Female in appearance and legend, but sometimes appearing as male, the gwrach’s cries included Fy ngŵr, fy ngŵr (my husband, my husband) or, in a male voice, Fy ngwraig! Fy ngwraig (my wife, my wife).
Some writers on Welsh traditions, have referred to men cross-dressing, particularly on All Hallows’ Day (Halloween) to appear as threatening as possible, called gwrachod.
A couple of poems in the Welsh press refer to ‘Y Gwrach-Ddyn’ (The Witch-Man), and ‘gwrach wryw’ (a male witch).
Meanwhile, back on the letters page, Ieuan Gryg wrote a lengthy piece in the South Wales Daily News dismissing the suggested definitions for Cefn-y-Wrach including that by ‘a correspondent who rejoices in the nom de plume of “Morien,” who was to settle this intricate question “for ever and two days more.”
‘Ludicrous’
‘This luminary,’ he claimed, defined gwrach as a ‘swatch of hay in the sea … All this is very ludicrous.’
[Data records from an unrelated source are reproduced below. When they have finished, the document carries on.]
Crystal  Symmetry  System  Method  Atomic volume [A^3/atom]  experiment
orthorhombic PbZnNa$_2$O$_4$  C222$_1$  -  PBEsol  15.7  -
rhombohedral Ta$_3$ZrC$_4$  R$\bar{3}$m  -  PBE  11.6  -
trigonal ZnHgSSe  P3m1  +1.6% biaxial strain in the (0001) plane  LDA  23.6  -
rhombohedral FeNi$_3$  R$\bar{3}$m  -0.5% biaxial strain in the (11-20) plane  EAM (force field)  10.7  unstrained FeNi3 (Pm-3m): volume = 11.14 Å³/atom (diffraction)
K2PbSnBr6  P4/m  at 4 GPa  LDA  30.8  -
monoclinic NbTaSe$_5$  P2/m  -  PBEsol  27.5  -
rhombohedral HgPbTe$_2$  R$\bar{3}$m  at 2 GPa  r2SCAN  30.2  -
Zn2Ge  Fm-3m  -  PET-OMat-S (machine-learned potential)  18.5  -
rock-salt BaSe  Fm$\bar{3}$m  at 0.5 GPa  PET-OMat-S+D3(BJ) (machine-learned potential)  35.6  BaSe (Fm-3m) at ambient pressure: volume = 35.94 Å³/atom (diffraction)
orthorhombic BiSbSe$_4$  Cmmm  -  PBEsol  29.8  -
orthorhombic Ti$_2$NbHfSi$_4$  Pmmm  at 2.5 GPa  PBEsol  14.9  -
L11 PtCu  R-3m  -  CHGNet 0.3.0 (machine-learned potential)  14.0  -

Computed values

otherwise H-covered Si(001)-2×1, reaction Si3H8(g) → Si2H5* + SiH3* (dissociative adsorption) at neighbouring atoms of two dimers in one row (bare Si and bare Si), 2.36 nm² cell by transition-state theory on RPBE//r²SCAN+rVV10 (remark: r2SCAN+rVV10 missed its lab check on barriers) → log10(rate/s⁻¹) per free site from the gas at 1 Torr, 400 °C -3.8, log10(rate/s⁻¹) per free site from the gas at 1 Torr, 600 °C -2.7, log10(rate/s⁻¹) per free site from the gas at 1 Torr, 800 °C -1.9, log10(rate/s⁻¹) per free site from the gas at 1 Torr, 1000 °C -1.4
hydroxylated α-cristobalite SiO2(101) with 4.9 single silanols per nm², reaction O-HfBr3* + H2S → O-HfBr2(SH)* + HBr (co-reactant's ligand exchange; following O-H* + HfBr4 → O-HfBr3* + HBr; the grafted Hf is bonded to one O and one OH of the surface), 1.63 nm² cell by transition-state theory on ωB97M-V//r²SCAN+rVV10 (remark: r2SCAN+rVV10 missed its lab check on barriers; the products lie above the transition state) → log10(rate/s⁻¹) per free site from the gas at 1 Torr, 100 °C -8.0, log10(rate/s⁻¹) per free site from the gas at 1 Torr, 200 °C -6.0, log10(rate/s⁻¹) per free site from the gas at 1 Torr, 300 °C -4.7, log10(rate/s⁻¹) per free site from the gas at 1 Torr, 400 °C -3.7, log10[k(100 °C)/s⁻¹], starting from the adsorbed state -3.5, log10[k(200 °C)/s⁻¹], starting from the adsorbed state -0.3
clean Si(001)-2×1, reaction H2O(g) → OH* + H* (dissociative adsorption; OH goes to the Si atom and H to the Ge atom) at neighbouring atoms of two dimers in one row (bare Si and bare Ge), 2.36 nm² cell by transition-state theory on HSE06-D3(BJ)//r²SCAN+rVV10 (remark: r2SCAN+rVV10 missed its lab check on barriers; the path was followed in a higher electronic state) → log10(rate/s⁻¹) per free site from the gas at 1 Torr, 400 °C 4.0, log10(rate/s⁻¹) per free site from the gas at 1 Torr, 600 °C 3.6, log10(rate/s⁻¹) per free site from the gas at 1 Torr, 800 °C 3.3, log10(rate/s⁻¹) per free site from the gas at 1 Torr, 1000 °C 3.2
β-Si3N4(0001) with 6.0 NH2 and 6.0 NH per nm², etch step (*N)2(*NH)Si(CF3) + HCl(g) → (*N)2(*NH)SiCl + CHF3(g) (HCl replacing CF3), 1.50 nm² cell by transition-state theory on HSE06-D3(BJ)//r²SCAN+rVV10 with a CCSD(T) cluster correction (remark: r2SCAN+rVV10 missed its lab check on barriers) → log10(r/s⁻¹) for barrier crossing per vacant site from the gas at 1 Torr and 25 °C -36.6, log10(r/s⁻¹) for barrier crossing per vacant site from the gas at 1 Torr and 250 °C -19.5, log10(r/s⁻¹) for barrier crossing per vacant site from the gas at 1 Torr and 600 °C -10.3, log base 10 of the per-second reaction rate constant of the adsorbed species at 25 °C -30.7, log base 10 of the per-second reaction rate constant of the adsorbed species at 250 °C -12.4
otherwise H-covered Ge(110), reaction GeH4(g) → GeH3* + H* (dissociative adsorption) at two bonded surface atoms (bare Ge and bare Ge), 1.36 nm² cell by transition-state theory on HSE06-D3(BJ)//r²SCAN+rVV10 with a CCSD(T) cluster correction (remark: r2SCAN+rVV10 missed its lab check on barriers) → log10(rate/s⁻¹) per free site from the gas at 1 Torr, 300 °C -2.7, log10(rate/s⁻¹) per free site from the gas at 1 Torr, 400 °C -1.8, log10(rate/s⁻¹) per free site from the gas at 1 Torr, 500 °C -1.2, log10[k(300 °C)/s⁻¹], starting from the adsorbed state 4.0, log10[k(400 °C)/s⁻¹], starting from the adsorbed state 5.2, log10[k(500 °C)/s⁻¹], starting from the adsorbed state 6.1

When Ba7 Ca1 Sr4 (space group No. 164) is calculated with DFT (PBEsol), the V/N is 54.3 Å3/atom.

We ran DFT (PBEsol) on a neutral Cu vacancy defect (VCu) in Cs2 Cu1 K2 Rb1 Sb2 (space group No. 166) (supercell of 32 atoms) and found that its total magnetic moment per cell is 0.997 μ_B and its largest local magnetic moment (spin contribution) is 0.237 μ_B.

Computed values

Task: estimate the r2SCAN+rVV10 result for monoclinic ordered Hg0.5Cd0.5O in C2/m, No. 12.
Answer: net magnetization 0.00 Bohr magnetons per atom

Q: What does r2SCAN+rVV10 give for orthorhombic HgCd2SeS2 in Cmc2_1, No. 36?
A: The D_calc is 5.98 g/cm^3, the formation energy with respect to competing phases is 29 meV atom⁻¹ and the cohesive energy E_c is 2.61 eV atom⁻¹.

Q: What does r2SCAN+rVV10 give for trigonal Mg3O(OH)4 in P-3m1, No. 164?
A: The theoretical energy gap is 4.75 eV.

Task: estimate the r²SCAN result for LiCaCoF6 in P-31c.
Answer: net magnetization 0.00 Bohr magnetons per atom

Q: What does r2SCAN+U give for monoclinic vanadium sesquioxide (gap: own, wavelength: 589, thickness: 500)?
A: The theoretical optical absorption edge minus bandgap is 0.10 eV, the theoretical Kane energy at the minimum direct band gap is 0.14 eV, the RI at 589 nm is 2.45 and the 589 nm birefringence is 0.509.

Task: estimate the r²SCAN result for rhombohedral KPt2S3 in R-3m, No. 166.
Answer: decomposition energy for release of solid S 0.85 eV per S atom and first-stage gravimetric sulfur release capacity 3.1 %

Q: What does PBEsol+U+V (U and V by linear response) give for monoclinic Sr4Cr3O9 in C2, No. 5 (element: Cr)?
A: The E_g (PBEsol+U+V) is 2.25 eV.

Task: estimate the HSE result for monoclinic CaY2Se4 in P2/m, No. 10.
Answer: theoretical smallest direct gap 1.98 eV

Q: What does r²SCAN give for the (100) surface plane of orthorhombic MgCd2S3 in Cmc2_1, No. 36?
A: The IP is 6.63 eV.

Q: What does r²SCAN give for murchisite (Cr5S6) in P-31c, No. 163?
A: The G-modulus is 26 GPa and the modulus of elasticity is 71 GPa.

Q: What does derived from AFQMC on cohesion (with the RPA's size correction) give for orthorhombic ordered Sr0.75Ca0.25S in Cmmm, No. 65?
A: The correlation energy contribution to cohesion is 1.30 eV atom⁻¹.

Task: estimate the r²SCAN result for tetragonal FeNiPt2 in P4/mmm, No. 123.
Answer: G-modulus 104 GPa and modulus of elasticity 271 GPa

Task: estimate the r2SCAN+rVV10 result for the (100) surface plane of TlSe-type thallium indium disulfide.
Answer: γ_surf 0.35 J m-2

Task: estimate the HSE result for orthorhombic silver(III) oxide (Ag2O3) in Fdd2, No. 43.
Answer: theoretical energy gap 1.75 eV

Q: What does r2SCAN+rVV10 give for hexagonal YPt2In in P6_3/mmc, No. 194?
A: The net magnetization is 0.00 Bohr magnetons per atom.

Q: What does r²SCAN give for the (331) surface plane of cubic lithium zinc antimonide?
A: The γ_surf is 0.43 J m-2.

Q: What does the RPA on formation and cohesion (on r2SCAN's orbitals) give for scheelite-type strontium molybdate in I4_1/a, No. 88?
A: The formation energy in the random phase approximation is -2.65 eV atom⁻¹ and the RPA atomization energy per atom is 5.60 eV atom⁻¹.
Experimentally, it has a formation enthalpy of -1544 kJ/mol.

Task: estimate the r²SCAN result for orthorhombic Sr3Ni2Cu4P6 in Immm, No. 71.
Answer: formation energy -0.71 eV atom⁻¹

Task: estimate the r²SCAN result for monoclinic Fe6GeB2 in C2/m, No. 12.
Answer: formation energy -0.14 eV atom⁻¹

Q: What does r²SCAN give for orthorhombic CdZn4Se4S in Imm2, No. 44?
A: The mean atomic volume is 23.2 Å³ per atom.

Task: estimate the r²SCAN result for the (111) surface plane of tetragonal WRu5Si4 in P4/mmm, No. 123.
Answer: γ_surf 2.32 J m-2

Q: What does PBEsol+DMFT at 600 K with a fixed double counting give for tetragonal Fe2TaAl in P4/mmm, No. 123?
A: The proportion of states on the magnetic ions at the poorer edge of the DMFT band gap, defined as 0 if the gap is absent or set by a broad band is 0.00 %.

Q: What does r²SCAN give for the (011) surface plane of orthorhombic rubidium sulfide (Rb2S) in Pnma, No. 62?
A: The γ_surf is 0.24 J m-2.

Q: What does r²SCAN give for Hf3Pt4Sb4 in I-42m?
A: The D_calc is 11.87 g/cm^3, the formation energy with respect to competing phases is -125 meV atom⁻¹ and the cohesive energy E_c is 5.69 eV atom⁻¹.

DFT results

## monoclinic ordered TiGe0.5Si1.5 (C2, monoclinic)
PBE results
lattice constant a: 4.869 Å
lattice constant b: 8.371 Å
lattice constant c: 4.954 Å

## monoclinic Pt3TeSe5 (Cm, monoclinic), neutral Se vacancy (VSe) (site 4 of 5), supercell of 27 atoms
optB88-vdW results
density of states within about 0.4 eV of the Fermi level: 0.359 states/eV per atom

## monoclinic GaAl3B2N6 (Cm, monoclinic), neutral interstitial Al (Al_i), pure-element reservoirs, 36-atom supercell
LDA results
remark: doubtful: it includes the strain energy of another functional's geometry
formation energy: 1.92 eV

## NbSiAs, (100)-oriented film, approx. thickness 10 Å, Ge instead of the outermost As
PBEsol results
density of states within about 0.2 eV of the Fermi level: 0.552 states/eV per atom

## orthorhombic Mg5ZnO6 (Cmmm, orthorhombic), (010) face, t_film = 19.0 Å
PBEsol results
electron affinity: 1.91 eV

## β-gallium sesquioxide, (100) face, t_film = 12.1 Å
PBE+D4 results
electron affinity: 5.16 eV
experiment: electron affinity = 4 eV (single crystal, (100) face, photoemission spectroscopy)

## monoclinic Lu4SO5 (C2, monoclinic)
PBEsol results
remark: doubtful
hole mass (harmonic mean over directions): 1.413 m_e

## trigonal Pt2Al3 (P-3m1, trigonal), neutral Pt on the Al site (PtAl) (11-fold site), 45-atom supercell at -0.8% equibiaxial strain parallel to (0001), Al-rich growth conditions
r²SCAN results
remark: doubtful: it includes the strain energy of another functional's geometry
formation energy: 4.43 eV

## rhombohedral MgAu2TiGe2 (R3m, rhombohedral), (11-20) face, t_film = 4.3 Å
RPBE results
ionization energy: 4.37 eV

## cubic molybdenum(IV) oxide (MoO2) (Fd-3m, cubic)
r²SCAN+rVV10 results
remark: doubtful: it includes the strain energy of another functional's geometry
formation energy: -1.73 eV/atom
experiment: MoO2 (P21/c): formation enthalpy = -588.9 kJ/mol, or -2.035 eV/atom (298 K)

## CuAu-ordered Ga2SbAs (P-4m2), S substituting for Sb, 1 in 8
PET-OMat-S (machine-learned potential) results
substitution energy: -0.59 eV

## monoclinic LiScBiNbO6 (Pm, monoclinic)
PBEsol results
mean distance from Bi to its 5 nearest neighbours: 2.389 Å
mean distance from Sc to its 5 nearest neighbours: 2.050 Å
the gas-phase insertion RhH(CO)4 + SiH2 → Rh(SiH3)(CO)4 by CCSD(T)//ωB97X-D3(BJ) (remark: the same calculation in ωB97M-V missed its lab check on transition metals' reaction enthalpies) -> ΔH of reaction at 298 K -269.4 kJ/mol
hydroxylated monoclinic HfO2(-111), with 2.3 terminal OH and 2.3 bridging OH per nm², gain peak (mostly the O-H stretch of OH bonded to two Hf) in the infrared difference spectrum (after less before, reacting groups only, field normal to the surface, 20 cm-1 line width) of the step OH* + EtSH → SEt* + H2O, 1.3 nm² cell by r2SCAN+rVV10 (remark: not checked against measurements; the product may have lower forms) -> increase in infrared intensity per cell (equivalent single line of the same height) 11 km/mol
the reaction HCO* → CO* + H* on Si-terminated NiSi2(111) by optB88-vdW//rev-vdW-DF2 (remark: the same calculation in rev-vdW-DF2 missed its lab check) -> activation energy from the adsorbed reactant 0.89 eV
NH2/NH-terminated amorphous Si3N4 (4.3 NH2/nm², 4.3 NH/nm²), tris(cyclopentadienyl)lanthanum adsorbed, 1.16 nm² cell by transition-state theory on HSE06-D3(BJ)//r2SCAN+rVV10 (remark: not checked against measurements; one patch of a glass that a learned potential made; the slab has a lower form) -> Arrhenius activation energy for molecular desorption (250 °C) 1.62 eV, common logarithm of k_des in s⁻¹ for the molecularly adsorbed species leaving intact at 150 °C -0.5, common logarithm of k_des in s⁻¹ for the molecularly adsorbed species leaving intact at 250 °C 3.2, common logarithm of k_des in s⁻¹ for the molecularly adsorbed species leaving intact at 350 °C 5.7, common logarithm of k_des in s⁻¹ for the molecularly adsorbed species leaving intact at 450 °C 7.5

Calculated properties

| formula | symmetry | theory | remark | calculated energy band gap [eV] |
|---|---|---|---|---|
| Sb2GaP2As | Cm | r2SCAN+rVV10 | doubtful: the gap is so narrow that the bands may be crossed or inverted | 0.11 |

Ieuan Gryg’s theory was that gwrach was the name of a fish (it’s also called a wrasse from the Cornish wragh, a form of gwragh, meaning an old woman or hag, and in Breton, gwrac’h) and that a multitude of fish would be y-wrach, concluding that ‘being part of the name of a spot in the sea, renders it more probably that such a term means a fish, than either a witch or a bundle of hay!’
Morien, Owen Morgan (1836?-1921), was a slightly eccentric character who wrote chiefly for the Western Mail (1870-1899) especially on historic matters; although his accuracy has on times been challenged.
He was stung by Gryg’s article, complaining that Gryg ‘like crotchety men generally, attempts to ridicule all theories but his own,’ and of his ‘glaring misrepresentation of my theory.’ He had, he explained, suggested the shoal resembled the shape of a heap of hay, sometimes called by farmers gwrach o wair (hair of the witch) and this had possibly influenced the name.
Morien dismissed Gryg’s theory about the fish, asking how a hill ten miles from the sea could be called Bryn-y-Wrach?
There the matter lay, until 17 years later Morian was drawn back into the discussion.
‘Hag’
Egerton Phillimore (1856–1937) a man regarded as the ‘greatest living expert on Welsh placenames,’ had, according to Morien, fallen ‘into the common error of supposing that the Welsh name “Gwrâch,” given to the ‘Goddess Cariadwen … signifies “Hag”!’
Having stated, ‘all past writers on Celtic mythology have fallen into the same error,’ Morien (now the Archdruid of Wales) took it upon himself to correct them.
‘Now,’ he began, ‘Gwrach is a compound of Gwr, a name here used as an adjective, and signifying manly or virile,’ and ach, Morien stated, is used as a noun to signify characteristic.
Therefore, gwrach signified that Cariadwen [Ceridwen] was of manly characteristics, referring to her Amazonian courage … most usually she was represented with a helmet on her head, a large plume nodding in the hair, and a great spear in her right hand. Although most images do not show her like this.
After this, the squabbling in the letters’ pages died down.
Nowadays, gwrach definitions tend to move away from the misogynistic ‘hag,’ ‘harridan,’ ‘crone,’ etc, and favour words like ‘witch,’ or ‘sorceress.’